Take my holiday for example, I think everyone will notice my slightest imperfection when I am sat by the pool or beach in my bikini. I heard noises at night and I would jump and be terrified as my eyes were so wide awake even though I just wanted to sleep.
I am the kind of person who wants to be the girl I wish to be and not what others want of me. So why I sit there and worry about peoples’ perceptions I do not know. As for noises and other little things creeping me out, I am not quite sure what that’s about. I am either just a complete weirdo. Or I am really anxious at the moment. I have also been having really bad nightmares consecutive days in a row.
There is something which plays on my mind. It is not noise related but it can be linked to the outlook that people have of me. I do not always get the result I wished for or worked hard for. I do not always know the right thing to say or do. But I would like to think that I am my own person.
During the past six weeks, I have been participating in a course online called Mindfulness for the Wellbeing and Peak Performance. I recommended the course to my best friend and I also shared what I am gaining from it with one of my work colleagues in my last job and with my boyfriend.
I am not uncertain about those that love me. I am not uncertain of those who have my back through thick and thin. But we, me and you, cannot be certain of what the future holds. I think that’s what scares me sometimes. I like to think it will offer a lot of spontaneity and excitement for new adventures. But I am also realising that it takes a bundle of challenges along the way.
At the moment, I feel like I’m in a bit of a lost place. I know where my friends and family are but I do not know what is going to happen. I am praying that luck comes my way on Tuesday when I approach my given opportunity for the next stage of an interview process. However, I would love to know how to eliminate the worry that comes before/afterwards.
I would tell any of my closest friends and family that,
“You can only do your best.”
Sometimes, you can surprise people what you best can actually be. I like to think I can show people something more of me than they never expected I would be able to achieve.
Then there’s that time in the day where my mind drifts away. Have you ever had that feeling where there is something which you are dreading to happen, and think it possibly will but you do not want to share how you are feeling?
As much as I tell my friends sometimes, there are moments where some people will not think I’m reading into it to be such a big deal and they assume I am smiling it all away so easily. Sometimes, the biggest hints are not big enough. Likewise, people are not always to understand what you see no matter how much you wish they could or should.
Things can seem so clear in the eyes of one person but not so easy-to-read in the eyes of others. Even in the eyes of those who you love the most. Do you ever question why they are not worried about something – a very likely event? Perhaps I could quite possibly just be on my own with that one.

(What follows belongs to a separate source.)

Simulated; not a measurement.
{"formula": "SrIn4", "space_group": "C2/m", "property": "orbital make-up of the electronic states", "method": {"name": "r²SCAN, with Löwdin's projections of the states", "program": "our DFT code", "known_error": "In our tests on 61 crystals, our DFT code and VASP agreed within 0.05 eV on a centre and 1 point on a share nine times in ten, but another choice of orbitals often changes a share by 10 to 60% of itself, and typically moves a centre by 0.1 eV, or by 0.3 for an early metal's d and 0.7 for a metal's p."}, "notes": ["Our DFT code projects the states on free atoms' orbitals, made orthogonal by Löwdin's method, and our own script averages over energy, so counts and shares are approximate.", "A shell's centre is the mean energy of the middle 80% of its filled states, over all its element's atoms, and its marks are the means around their 10% and 90% points. Its count includes its share of the bonds, so a formally empty shell has one too.", "Energies are from the Fermi level, and states are counted down to −17 eV. A shell may have gaps between its marks, so its centre is a mean and needn't be a level. Weight in a distant band can pull a mark far out, and the centre too.", "Densities of states are of both spins, and are converged to about 5%, except beside narrow peaks and in dips. Those at the Fermi level are averaged over about 0.1 eV, so beside a steep edge they take in its tail.", "The rest of the states lies in shells that aren't named, such as most elements' outer s, or in no orbital, as between the atoms. Most metals' empty p shells aren't projected on, so their neighbours' counts and shares take in part of that weight.", "The empty d shell of Sr is projected on for the shares, and not for the counts.", "The d shell of Sr is wide enough to take in part of the neighbours' states, so its weight at the Fermi level can be too high.", "These states are calculated without spin–orbit coupling, which would split In 5p."], "values": {"filled_shells": {"In 5s": {"electrons_per_atom": 1.2, "centre_eV": -5.68, "lower_mark_eV": -8.4, "upper_mark_eV": -2.0}, "In 5p": {"electrons_per_atom": 2.2, "centre_eV": -2.9, "lower_mark_eV": -7.0, "upper_mark_eV": -0.7}}, "states_at_the_fermi_level_per_eV_per_atom": 0.32, "mean_states_per_eV_per_atom_in_ranges_from_the_fermi_level": {"−1.5 to 0 eV": 0.41, "−0.3 to 0 eV": 0.29, "0 to 0.3 eV": 0.35, "0 to 1.5 eV": 0.45}, "shares_at_the_fermi_level_percent": {"In 5p": 67, "In 5s": 15, "Sr 4d": 13, "the rest": 4}, "states_at_the_fermi_level_per_eV_per_atom_of_its_element": {"Sr 4d": 0.21, "In 5s": 0.061, "In 5p": 0.27}}, "structure": {"cell": {"a": 12.35, "b": 5.133, "c": 9.957, "beta": 115.39}, "sites": [["Sr", "4i", 0.1597, 0, 0.2144], ["In", "4i", 0.1478, 0, 0.562], ["In", "4i", 0.1648, 0, 0.8658], ["In", "4i", 0.4272, 0, 0.5917], ["In", "4i", 0.4307, 0, 0.0853]], "relaxed_in": "r²SCAN", "starting_structure": "a calculated one from the Materials Project"}, "ground_state": {"method": "r²SCAN", "program": "our DFT code", "energy_above_hull_meV_per_atom": 0, "magnetic_order": "none"}, "notes_on_the_results": {"notes": ["Within 1.5 eV of the Fermi level the density of states, per eV and atom and averaged over about 0.1 eV, is highest (0.65) at the upper end of that range. Within 1.5 eV of the Fermi level it is lowest (0.28) at −0.20 eV."]}, "run_times": {"this_property": ["Our DFT code, r²SCAN single point with density of states, 2 runs (10 atoms, 8×8×8 k-mesh, 15×15×15 k-mesh for the density of states): 1.9 min each on 16 vCPUs (AMD EPYC).", "Of these, the runs added for the analysis of the shells (methods run: r²SCAN) used 30 vCPU-minutes.", "Of these, the runs added for the analysis of the Fermi level (methods run: r²SCAN) used 30 vCPU-minutes.", "A calculation may also rest on runs that weren't added for it."]}}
may be their error. At 375 °C that gas's vapour pressure is about 1e-17 Pa in rev-vdW-DF2, 1e-23 Pa in r²SCAN+rVV10, 1e-18 Pa in optB88-vdW and 1e-5 Pa in RPBE.", "rev-vdW-DF2": 300.0, "r²SCAN+rVV10": 200.0, "optB88-vdW": 300.0, "RPBE": 0.0}, {"member": "O2 and then H2", "note": "With shared crowding, 150 K. The precursor's own deposition leaves 275 K of rev-vdW-DF2's window if its carbon can also become graphite with no barrier. At 250 °C rev-vdW-DF2 favours solid C after Rh(C2H4)2Cp, by 0.81 eV an atom; and RhO2 after O2, by 0.38 eV an atom. The model keeps such atoms on top, for another dose to remove, so a real film may be less pure, or that solid. The precursor's carbon has no sink in the model's main runs, so any that stays shuts the face, and limits the growth by assumption. A lack of deposition by the precursor alone, or a window's upper end, is therefore no sign that it's stable. In the other limit, if its carbon can also become graphite with no barrier, which may be too easy, the precursor alone first goes on depositing at 375 °C in rev-vdW-DF2. Only bare C atoms and chains become graphite, so any other fragments can jam the face, and delay that by over 100 K. RhO2 leaves as fast as its vapour pressure in the model allows at 350 to 400 °C in RPBE. That rate is an upper bound, and the pressure can be several powers of ten off, so any etching, onset or end of growth there is unsure. Up to 400 °C the film is etched as RhO2 in only some functionals (375 to 400 °C in RPBE), so that may be their error. At 375 °C that gas's vapour pressure is about 1e-17 Pa in rev-vdW-DF2, 1e-23 Pa in r²SCAN+rVV10, 1e-18 Pa in optB88-vdW and 1e-5 Pa in RPBE.", "rev-vdW-DF2": 325.0, "r²SCAN+rVV10": 300.0, "optB88-vdW": 325.0, "RPBE": 0.0}, {"member": "O2 and then NH3", "note": "With shared crowding, 75 K. The precursor's own deposition leaves 225 K of rev-vdW-DF2's window if its carbon can also become graphite with no barrier. At 275 °C rev-vdW-DF2 favours solid C after Rh(C2H4)2Cp, by 0.69 eV an atom; and RhO2 after O2, by 0.39 eV an atom; and RhO2 after NH3, by 0.39 eV an atom. The model keeps such atoms on top, for another dose to remove, so a real film may be less pure, or that solid. The precursor's carbon has no sink in the model's main runs, so any that stays shuts the face, and limits the growth by assumption. A lack of deposition by the precursor alone, or a window's upper end, is therefore no sign that it's stable. In the other limit, if its carbon can also become graphite with no barrier, which may be too easy, the precursor alone first goes on depositing at 375 °C in rev-vdW-DF2. Only bare C atoms and chains become graphite, so any other fragments can jam the face, and delay that by over 100 K. RhO2 leaves as fast as its vapour pressure in the model allows at 350 to 400 °C in RPBE. That rate is an upper bound, and the pressure can be several powers of ten off, so any etching, onset or end of growth there is unsure. Up to 400 °C the film is etched as RhO2 in only some functionals (375 to 400 °C in RPBE), so that may be their error. At 375 °C that gas's vapour pressure is about 1e-17 Pa in rev-vdW-DF2, 1e-23 Pa in r²SCAN+rVV10, 1e-18 Pa in optB88-vdW and 1e-5 Pa in RPBE.", "rev-vdW-DF2": 275.0, "r²SCAN+rVV10": 200.0, "optB88-vdW": 300.0, "RPBE": 0.0}, {"member": "O3", "note": "With shared crowding, 0 K. The precursor's own deposition leaves 225 K of rev-vdW-DF2's window if its carbon can also become graphite with no barrier. At 275 °C rev-vdW-DF2 favours solid C after Rh(C2H4)2Cp, by 0.69 eV an atom; and RhO2 after O3, by 1.21 eV an atom. The model keeps such atoms on top, for another dose to remove, so a real film may be less pure, or that solid. Its outcome depends on steps whose tops weren't found. The precursor's carbon has no sink in the model's main runs, so any that stays shuts the face, and limits the growth by assumption. A lack of deposition by the precursor alone, or a window's upper end, is therefore no sign that it's stable. In the other limit, if its carbon can also become graphite with no barrier, which may be too easy, the precursor alone first goes on depositing at 375 °C in rev-vdW-DF2. Only bare C atoms and chains become graphite, so any other fragments can jam the face, and delay that by over 100 K. RhO2 leaves as fast as its vapour pressure in the model allows at 350 °C in RPBE. That rate is an upper bound, and the pressure can be several powers of ten off, so any etching, onset or end of growth there is unsure.", "rev-vdW-DF2": 275.0, "r²SCAN+rVV10": 225.0, "optB88-vdW": 275.0, "RPBE": 0.0}, {"member": "O3 and then H2", "note": "With shared crowding, 125 K. The precursor's own deposition leaves 275 K of rev-vdW-DF2's window if its carbon can also become graphite with no barrier. At 250 °C rev-vdW-DF2 favours solid C after Rh(C2H4)2Cp, by 0.81 eV an atom; and RhO2 after O3, by 1.24 eV an atom. The model keeps such atoms on top, for another dose to remove, so a real film may be less pure, or that solid. The precursor's carbon has no sink in the model's main runs, so any that stays shuts the face, and limits the growth by assumption. A lack of deposition by the precursor alone, or a window's upper end, is therefore no sign that it's stable. In the other limit, if its carbon can also become graphite with no barrier, which may be too easy, the precursor alone first goes on depositing at 375 °C in rev-vdW-DF2. Only bare C atoms and chains become graphite, so any other fragments can jam the face, and delay that by over 100 K.", "rev-vdW-DF2": 325.0, "r²SCAN+rVV10": 325.0, "optB88-vdW": 325.0, "RPBE": 0.0}, {"member": "chd", "note": "The precursor's carbon has no sink in the model's main runs, so any that stays shuts the face, and limits the growth by assumption. A lack of deposition by the precursor alone, or a window's upper end, is therefore no sign that it's stable. In the other limit, if its carbon can also become graphite with no barrier, which may be too easy, the precursor alone first goes on depositing at 375 °C in rev-vdW-DF2. Only bare C atoms and chains become graphite, so any other fragments can jam the face, and delay that by over 100 K.", "rev-vdW-DF2": 0.0, "r²SCAN+rVV10": 0.0, "optB88-vdW": 0.0, "RPBE": 0.0}], "agreement": {"margin": 25.0, "all methods but RPBE": {"on_each_member's_sign": {"agree": 13, "disagree": 0, "too_close_to_tell": 10}, "on_each_pair's_order": {"agree": 165, "disagree": 8, "too_close_to_tell": 80}}, "all methods": {"on_each_member's_sign": {"agree": 0, "disagree": 0, "too_close_to_tell": 23}, "on_each_pair's_order": {"agree": 0, "disagree": 8, "too_close_to_tell": 245}}, "r²SCAN+rVV10 against rev-vdW-DF2": {"on_each_member's_sign": {"agree": 13, "disagree": 0, "too_close_to_tell": 10}, "on_each_pair's_order": {"agree": 167, "disagree": 4, "too_close_to_tell": 82}, "mean_difference": -4.35, "mean_absolute_difference_as_percent_of_the_mean_size": 32.1, "mean_absolute_difference_in_changes_between_members_as_percent_of_their_mean_size": 44.9}, "optB88-vdW against rev-vdW-DF2": {"on_each_member's_sign": {"agree": 14, "disagree": 0, "too_close_to_tell": 9}, "on_each_pair's_order": {"agree": 193, "disagree": 0, "too_close_to_tell": 60}, "mean_difference": -3.26, "mean_absolute_difference_as_percent_of_the_mean_size": 6.2, "mean_absolute_difference_in_changes_between_members_as_percent_of_their_mean_size": 9.4}, "RPBE against rev-vdW-DF2": {"on_each_member's_sign": {"agree": 0, "disagree": 0, "too_close_to_tell": 23}, "on_each_pair's_order": {"agree": 0, "disagree": 0, "too_close_to_tell": 253}, "mean_difference": -122.0, "mean_absolute_difference_as_percent_of_the_mean_size": 100.0, "mean_absolute_difference_in_changes_between_members_as_percent_of_their_mean_size": 100.0}}}]}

As much as I find the strength to believe I hold valuable traits, I still fight harder to find more in myself. Though, I do need to be more self-compassionate, which is something I learnt from the course.
One of the biggest pieces of advice that I have given myself is to take things one step at a time before you move onto the next stage in my life. Although, it is much easier said than done. For myself that is and I am sure it is the same case for someone else out there.
Anyway, enough of this nonsense and it will sound to some readers tonight. For those who can relate, I really do hope that you find your path with less worry along the way. Whether you are scared of seeing someone or the thought of an atmosphere is causing you distress, I hope you will be okay.
I know I will be okay deep down so you will be too. Let’s say that time has a funny way of showing us things.